DeSantis, who formally declared his run Wednesday during a Twitter livestream with Elon Musk, has long been considered the most significant challenger to Trump for the GOP nomination, but the gap between the two has been expanding. Although the governor made a pair of widely covered visits to Iowa earlier this month, any corresponding boost in the polls has yet to materialize. The Emerson survey places him about on par with the current RCP national average.
Nonetheless, the DeSantis campaign may have exposed a fault line within the GOP’s base. The new poll found that although Trump was preferred by Republican voters across the board, he was especially favored by those under the age of 35 (75%) and without a college degree (70%). DeSantis is much closer among Republicans with a postgraduate degree.
The poll found that either candidate would beat President Biden handily in Iowa if the election were held today. A rematch between Trump and Biden shows a 49%-38% Trump lead in the Hawkeye State, with 10% voting third party and 6% undecided. DeSantis leads Biden 45%-38%.

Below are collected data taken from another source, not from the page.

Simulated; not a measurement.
{"formula": "YZr2", "space_group": "Cmcm", "property": "plasma frequency and Fermi velocity", "method": {"name": "r²SCAN", "program": "The DFT code and BoltzTraP2 26.3.1", "known_error": "In our tests on 28 metals, its plasma frequencies missed the measured ones by 13% in the median and were mostly too high, most of all in the magnets Fe and FeSn, at 1.7 and 2.6 times the measured."}, "notes": ["BoltzTraP2 interpolated the bands from 1573 irreducible k-points. The sums over the Fermi surface are at 300 K, without spin–orbit coupling. The plasma frequency is Drude's, unscreened. All electrons are taken to have one mean free path λ, which isn't calculated. Correlations that make electrons heavier are left out."], "caution": "The crystal's structure or ground state is in some doubt; see the notes after the results.", "values": {"plasma_frequency_eV": 2.88, "rms_fermi_velocity_1e5_m_per_s": 2.68, "resistivity_times_mean_free_path_1e-16_ohm_m2": 17.9, "lowest_plasma_frequency_eV": 2.52, "highest_plasma_frequency_eV": 3.15, "resistivity_times_mean_free_path_along_best_axis_1e-16_ohm_m2": 15.2, "resistivity_times_mean_free_path_along_worst_axis_1e-16_ohm_m2": 23.7}, "structure": {"cell": {"a": 3.349, "b": 17.73, "c": 5.276}, "sites": [["Y", "4c", 0, 0.2156, 0.25], ["Zr", "4c", 0, 0.5508, 0.25], ["Zr", "4c", 0, 0.8973, 0.25]], "relaxed_in": "r²SCAN", "starting_structure": "a calculated one from the Alexandria database"}, "ground_state": {"method": "r²SCAN", "program": "dft", "energy_above_hull_meV_per_atom": 93, "magnetic_order": "none"}, "notes_on_the_results": {"notes": ["The plasma frequency is 3.15 eV along a, 2.94 along c and 2.52 along b, with a root mean square of 2.88. On their own k-mesh, these sums have 1.16 states per eV and atom at the Fermi level.", "The resistivity times λ is 15.2 × 10⁻¹⁶ Ω m² along a, 16.8 along c and 23.7 along b, with a harmonic mean of 17.9.", "The remaining notes are on the crystal's structure and ground state.", "Another structure of this formula, one from OQMD in space group Cmcm too but with its atoms arranged differently, lies 20 meV per atom below the crystal."]}, "run_times": {"this_property": ["r²SCAN single point with band energies (6 atoms, 336 k-points, bands at 96 k-points): 13 s on 4 vCPUs (Intel Xeon).", "r²SCAN single point with band energies, 6 runs (6 atoms, 336 k-points): from 5 s (bands at 600 k-points) to 18 s (bands at 320 k-points) on 16 vCPUs, summing to 57 s.", "BoltzTraP2, band interpolation and Boltzmann transport, 4 runs (6 atoms, 8 bands): from 3 s (96 irreducible k-points) to 14 s (1,573 irreducible k-points) on 4 vCPUs (AMD EPYC), summing to 26 s.", "Together these used 18 vCPU-minutes."]}}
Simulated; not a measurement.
{"formula": "DyIr2B2", "space_group": "Fddd", "property": "phonon-limited electrical resistivity", "method": {"name": "An attempt at harmonic phonons and their coupling to the electrons by linear response in r²SCAN, without spin–orbit coupling", "program": "our DFT code", "known_error": "In our tests, several metals that have been made had an imaginary phonon in PBEsol, and of the 48 that didn't, three had one in r²SCAN."}, "notes": ["The remaining notes are on the crystal's structure and ground state.", "Dy is calculated as trivalent, with its 4f electrons held in the core, so their moment and levels are left out. Its PAW file is pslibrary's, regenerated with an added f projector that was set by agreement with VASP.", "The ground state's values with spin–orbit coupling are our DFT code's without it, plus the changes that VASP finds in r²SCAN, since our DFT code can't add it with our PAW files that hold 4f electrons in the core."], "values": {"resistivity_300K_microohm_cm": null}, "structure": {"origin_choice": 2, "cell": {"a": 5.759, "b": 9.271, "c": 10.866}, "sites": [["Dy", "8a", 0.125, 0.125, 0.125], ["Ir", "16g", 0.125, 0.125, 0.4978], ["B", "16f", 0.125, 0.4445, 0.125]], "relaxed_in": "r²SCAN", "starting_structure": "a calculated one from the Materials Project"}, "ground_state": {"method": "r²SCAN", "program": "our DFT code", "energy_above_hull_meV_per_atom": 0, "magnetic_order_without_4f_moments": "none"}, "notes_on_the_results": {"notes": ["No value is given. In r²SCAN it has an imaginary harmonic phonon, of 5.1i meV at q = (0.67, 0, 0) in the reciprocal axes of the cell that is given. The crystal may distort, or be held by its atoms' own motion, or the functional may be wrong. In that phonon, B has 60% of the atoms' mean square displacement, Dy 28% and Ir 12%. That displacement is 53% along a, 31% along c and 15% along b. Of the mean square motion between B and its nearest neighbours (Ir), 3% is along the bonds and the rest across them. There were 2 runs, in which the phonons' mesh, the k-points and the Fermi surface's mesh stood for supercells of the following widths. At 11, 34 and 92 Å, some phonons came out imaginary between the calculated wavevectors. At 16, 33 and 98 Å, a calculated phonon was imaginary, at 5.1i meV. Spin–orbit coupling is left out, which may matter with Ir."]}, "run_times": {"this_property": ["Our DFT code, r²SCAN single point, 2 runs (10 atoms): 11 s (72 k-points) and 18 s (9×9×9 k-mesh) on 4 vCPUs.", "Our DFT code, r²SCAN relaxation (10 atoms, 256 k-points, 5 steps): 22 s on 16 vCPUs (Intel Xeon).", "Our DFT code, r²SCAN DFPT electron–phonon coupling with its ground state, Boltzmann resistivity and Eliashberg equations, completed despite an imaginary phonon (10 atoms, 432 k-points, 16-point q-mesh, 8,192-point fine k- and q-mesh): 3.5 h on 60 vCPUs (AMD EPYC).", "Our DFT code, r²SCAN DFPT electron–phonon coupling with its ground state, Boltzmann resistivity and Eliashberg equations, stopped early after an imaginary phonon (10 atoms, 6×6×6 k-mesh, 3×3×3 q-mesh): 2.2 min on 60 vCPUs (AMD EPYC).", "Together these used 215 vCPU-hours."]}}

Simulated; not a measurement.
{"formula": "CaNiRhSi2", "space_group": "I-4m2", "property": "plasma frequency and Fermi velocity", "method": {"name": "r²SCAN", "program": "The DFT code and BoltzTraP2 26.3.1", "known_error": "In our tests on 28 metals, its plasma frequencies missed the measured ones by 13% in the median and were mostly too high, most of all in the magnets Fe and FeSn, at 1.7 and 2.6 times the measured."}, "notes": ["BoltzTraP2 interpolated the bands from 556 irreducible k-points. The sums over the Fermi surface are at 300 K, without spin–orbit coupling. The plasma frequency is Drude's, unscreened. All electrons are taken to have one mean free path λ, which isn't calculated. Correlations that make electrons heavier are left out."], "values": {"plasma_frequency_eV": 4.42, "rms_fermi_velocity_1e5_m_per_s": 4.69, "resistivity_times_mean_free_path_1e-16_ohm_m2": 12.6, "lowest_plasma_frequency_eV": 4.36, "highest_plasma_frequency_eV": 4.54, "resistivity_times_mean_free_path_along_best_axis_1e-16_ohm_m2": 11.8, "resistivity_times_mean_free_path_along_worst_axis_1e-16_ohm_m2": 14.6}, "structure": {"cell": {"a": 3.986, "c": 9.98}, "sites": [["Ca", "2a", 0, 0, 0], ["Ni", "2c", 0, 0.5, 0.25], ["Rh", "2d", 0, 0.5, 0.75], ["Si", "4e", 0, 0, 0.3744]], "relaxed_in": "r²SCAN", "starting_structure": "a calculated one, made by putting other elements into a structure from the Materials Project or the Crystallography Open Database and relaxing it with the learned potential PET-OMat"}, "ground_state": {"method": "r²SCAN", "program": "dft", "energy_above_hull_meV_per_atom": 34, "magnetic_order": "none"}, "notes_on_the_results": {"notes": ["The plasma frequency is 4.36 eV in the ab plane and 4.54 along c, with a root mean square of 4.42. On their own k-mesh, these sums have 0.54 states per eV and atom at the Fermi level.", "The resistivity times λ is 11.8 × 10⁻¹⁶ Ω m² in the ab plane and 14.6 along c, with a harmonic mean of 12.6."]}, "run_times": {"this_property": ["r²SCAN single point with band energies, 4 runs (5 atoms, 576 k-points): from 10 s (bands at 89 k-points) to 30 s (bands at 320 k-points) on 4 vCPUs (AMD EPYC), summing to 86 s.", "r²SCAN single point with band energies (5 atoms, 576 k-points, bands at 556 k-points): 7 s on 16 vCPUs (AMD EPYC).", "BoltzTraP2, band interpolation and Boltzmann transport, 3 runs (5 atoms, 4 bands): from 5 s (89 irreducible k-points) to 7 s (556 irreducible k-points) on 4 vCPUs (AMD EPYC), summing to 18 s.", "Together these used 8.8 vCPU-minutes."]}}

Despite this — and despite a meager 35% job approval rating in the state — Iowa Democrats remain united behind Biden. Emerson found 69% of them ready to support his reelection in 2024. Environmentalist Robert F. Kennedy Jr. comes in a distant second at 11%.
The survey also showed that the top concern among Iowans is the economy, with 31% of all voters citing it as the most important issue facing their state. This was followed by education (15%), “threats to democracy” (15%), immigration (10%), abortion access (9%), and health care (8%).

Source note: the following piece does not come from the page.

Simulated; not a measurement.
{"formula": "Ir2AuB2", "space_group": "I4/mmm", "property": "Mössbauer parameters", "of": {"nucleus": "193Ir"}, "method": {"name": "r²SCAN", "program": "our DFT code", "known_error": "In our tests its isomer shifts missed 7 measured ones by 0.12 mm/s on average, of a range of 2.5, but none was in an alloy."}, "notes": ["The parameters are for atoms at rest. They are calculated with harder PAW data than usual. Velocities are for the γ ray of 73 keV. The splitting has the sign of eQVzz, for the ground level's tabulated quadrupole moment Q of +751 mb (Stone, IAEA, INDC(NDS)-0833, 2021).", "The isomer shift is against Ir metal, from the density at the nucleus by a straight line that is fitted to the measured shifts of 7 sites. So few sites make the known error itself unsure, and five of them are complex ions, which we calculated in salts of our own choice. We have compared this nucleus's splitting with measurement in only one oxide, where they agreed.", "Spin–orbit coupling is left out, which can move the gradients at and beside Ir and Au. In our tests it moved some heavy elements' by next to nothing, and Bi's in Bi₂Se₃ by over half.", "In our repeats, our DFT code's and VASP's largest splittings of this nucleus differed by over a quarter in 8 of 34 crystals."], "values": {"sites": {"Ir": {"isomer_shift_mm_per_s": -0.01}}}, "structure": {"cell": {"a": 2.926, "c": 14.202}, "sites": [["Ir", "4e", 0, 0, 0.3573], ["Au", "2a", 0, 0, 0], ["B", "4d", 0, 0.5, 0.25]], "relaxed_in": "r²SCAN", "starting_structure": "a calculated one from the Alexandria database"}, "ground_state": {"method": "r²SCAN", "program": "our DFT code", "energy_above_hull_meV_per_atom": 49, "magnetic_order": "none"}, "notes_on_the_results": {"notes": ["By Löwdin's projections, Ir's d orbitals hold 7.88 electrons, and dxy + dx²−y² − (dxz + dyz)/2 − dz² is +0.24, with z along the axis of Vzz. These counts move charge from anions to cations, so they compare only between sites with like neighbours, and to about 0.03 electron. A positive imbalance makes Vzz more positive, but uneven p orbitals, which aren't counted, often outweigh it."]}, "run_times": {"this_property": ["Our DFT code, r²SCAN single point with electric field gradients, 2 runs (5 atoms, 800 eV cutoff): 40 s (3,125 k-points) and 70 s (6,400 k-points) on 4 vCPUs (AMD EPYC).", "Our DFT code, r²SCAN single point (5 atoms, 1,600 k-points): 8 s on 4 vCPUs (AMD EPYC).", "Together these used 7.9 vCPU-minutes."]}}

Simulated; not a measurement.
{"formula": "Sr6Cu3P5", "space_group": "P4_2mc", "property": "effective masses", "method": {"name": "r²SCAN+rVV10 without spin–orbit coupling or phonons, as the bare bands' conductivity masses, averaged over each edge's carriers at 300 K", "program": "The DFT code and BoltzTraP2 26.3.1", "known_error": "We have no test on bands as narrow as its holes', whose masses depend strongly on the functional, and whose real carriers often hop as small polarons, while in our tests the electrons' masses of 12 semiconductors were 8% off HSE06's."}, "notes": ["A carrier's mass is the harmonic mean over directions.", "The distance to the next band is the least at one k-point, among the states within 0.1 eV of the edge.", "The remaining notes are on the crystal's structure and ground state.", "The gap in r²SCAN+rVV10 is typically 20 to 30% too narrow, by our tests."], "structure": {"cell": {"a": 9.901, "c": 8.265}, "sites": [["Sr", "2a", 0, 0, 0], ["Sr", "2c", 0, 0.5, 0.0589], ["Sr", "8f", 0.258, 0.3073, 0.7145], ["Cu", "2b", 0.5, 0.5, 0.4821], ["Cu", "4d", 0.3687, 0, 0.9416], ["P", "2c", 0, 0.5, 0.6563], ["P", "4d", 0.2212, 0, 0.746], ["P", "4e", 0.2852, 0.5, 0.9964]], "relaxed_in": "r²SCAN+rVV10", "starting_structure": "a calculated one from the Alexandria database"}, "values": {"electron_mass_mₑ": 0.81, "electron_masses_by_direction_mₑ": {"in the ab plane": 1.2, "along c": 0.49}, "electron_density_of_states_mass_mₑ": 0.76, "effective_density_of_conduction_states_at_300_K_per_cm3": 1.7e+19, "conduction_bottom_at": "Γ", "distance_to_the_next_conduction_band_eV": 0.06, "hole_mass_mₑ": 7.3, "hole_masses_by_direction_mₑ": {"in the ab plane": 9.7, "along c": 4.9}, "hole_density_of_states_mass_mₑ": 8.1, "effective_density_of_valence_states_at_300_K_per_cm3": 5.8e+20, "valence_top_at": "X", "distance_to_the_next_valence_band_eV": 0.0}, "ground_state": {"method": "r²SCAN+rVV10", "program": "dft", "energy_above_hull_meV_per_atom": 123, "magnetic_order": "none"}, "run_times": {"this_property": ["r²SCAN+rVV10 single point with band energies, 6 runs (28 atoms, 3×3×3 k-mesh): from 14 s (bands at 16 k-points) to 1.9 min (bands at 320 k-points) on 16 vCPUs, summing to 7.4 min.", "BoltzTraP2, band interpolation and Boltzmann transport (28 atoms, 11 bands, 294 irreducible k-points): 5 s on 4 vCPUs (AMD EPYC).", "Together these used 2.0 vCPU-hours."]}}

Election integrity continues to be an especially divisive issue. Although the majority of those polled stated that Joe Biden’s 2020 victory was legitimate, 46% of Iowa voters — including 43% of independents — said it was not. There was, predictably, a split along party lines: 91% of Democrats believe the election results to be sound, and 78% of Republicans do not.

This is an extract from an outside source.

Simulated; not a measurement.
{"formula": "Li4DyEr3S8", "space_group": "R-3m", "property": "electric field gradients and quadrupole couplings", "method": {"name": "r²SCAN", "program": "our DFT code", "known_error": "In our tests on 74 crystals, 83 quadrupole couplings of various elements lay typically 10% from the measured ones, and within 25% four times in five, though small ones can be far off."}, "notes": ["The gradients are for atoms at rest. Vzz is the tensor's principal value of largest size. A coupling is the size of eQVzz/h, for the isotope's tabulated quadrupole moment Q (Stone, IAEA, INDC(NDS)-0833, 2021). A site's number counts its element's sites in the structure's order.", "Any hyperfine field from the 4f moments of Dy and Er is left out.", "The remaining notes are on the crystal's structure and ground state.", "Dy and Er are calculated as trivalent, with their 4f electrons held in the core, so those moments and levels are left out. Their PAW files are pslibrary's, regenerated with an added f projector that was set by agreement with VASP.", "The gap in r²SCAN is usually too narrow, but the 4f levels that are left out, above all Pr's and Tb's, can really lie inside a wide gap, and make the real one narrower still."], "structure": {"cell": {"a": 7.749, "c": 18.479}, "sites": [["Li", "3a", 0, 0, 0], ["Li", "9e", 0.5, 0, 0], ["Dy", "3b", 0, 0, 0.5], ["Er", "9d", 0.5, 0, 0.5], ["S", "6c", 0, 0, 0.2491], ["S", "18h", 0.1656, 0.8344, 0.0839]], "relaxed_in": "r²SCAN", "starting_structure": "a calculated one from the Alexandria database"}, "values": {"sites": {"Li1": {"Vzz_1e21_V_per_m2": 0.018, "asymmetry": 0.0, "Vzz_axis": "along c", "isotope": "7Li", "quadrupole_coupling_size_MHz": 0.018, "highest_NQR_line_MHz": 0.009}, "Li2": {"Vzz_1e21_V_per_m2": 0.021, "asymmetry": 0.05, "Vzz_axis": "along c", "isotope": "7Li", "quadrupole_coupling_size_MHz": 0.02, "highest_NQR_line_MHz": 0.01}, "Dy": {"Vzz_1e21_V_per_m2": null}, "Er": {"Vzz_1e21_V_per_m2": null}, "S1": {"Vzz_1e21_V_per_m2": -0.35, "asymmetry": 0.0, "isotope": "33S", "quadrupole_coupling_size_MHz": 0.593, "highest_NQR_line_MHz": 0.296}, "S2": {"Vzz_1e21_V_per_m2": -0.33, "asymmetry": 0.8, "isotope": "33S", "quadrupole_coupling_size_MHz": 0.546, "highest_NQR_line_MHz": 0.301}}}, "ground_state": {"method": "r²SCAN", "program": "our DFT code", "energy_above_hull_meV_per_atom": 0, "magnetic_order_without_4f_moments": "none"}, "notes_on_the_results": {"notes": ["In 10²¹ V/m², Vzz comes out as +2.26 (asymmetry 0.00) at Dy and +1.89 (asymmetry 0.15) at Er. That isn't given as a value, since the 4f electrons are frozen as a round shell, which leaves out their own gradient."]}, "run_times": {"this_property": ["Our DFT code, r²SCAN single point with electric field gradients (16 atoms, 5×5×5 k-mesh): 16 s on 4 vCPUs (Intel Xeon)."]}}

Iowans are also anxious for their state’s caucus to retain its first-in-the-nation status, a roughly 50-year-old tradition that has cemented Iowa as a cornerstone of the American political landscape and transformed the sparsely populated, rural state into a kind of presidential power broker. Its status has been threatened this year following a move by Democrats to swap Iowa with South Carolina in their primary lineup.
About three-fourths of voters found it “very” (40%) or “somewhat” (34%) important that Iowa keep its perch as first in the nation. Republicans were particularly animated by the issue, with 86% saying it was important.
Voters in Iowa are also divided, though less informed, when it comes to the looming prospect of America’s first-ever default on its national debt. Half of them (49%) are against raising the debt ceiling, compared to 36% in favor, with 16% unsure.
The one area where Iowans from both parties unequivocally agreed? The need for televised presidential debates. A whopping 92% of all caucus voters found that participation in debates was important prior to making a decision. Trump has cited his poll numbers as proof that he need not debate with any of his party’s numerous upstart candidates. Iowans do not agree.
Emerson’s poll was conducted May 19-23 among 1,064 registered voters. The margin of error is roughly 2.9 percentage points.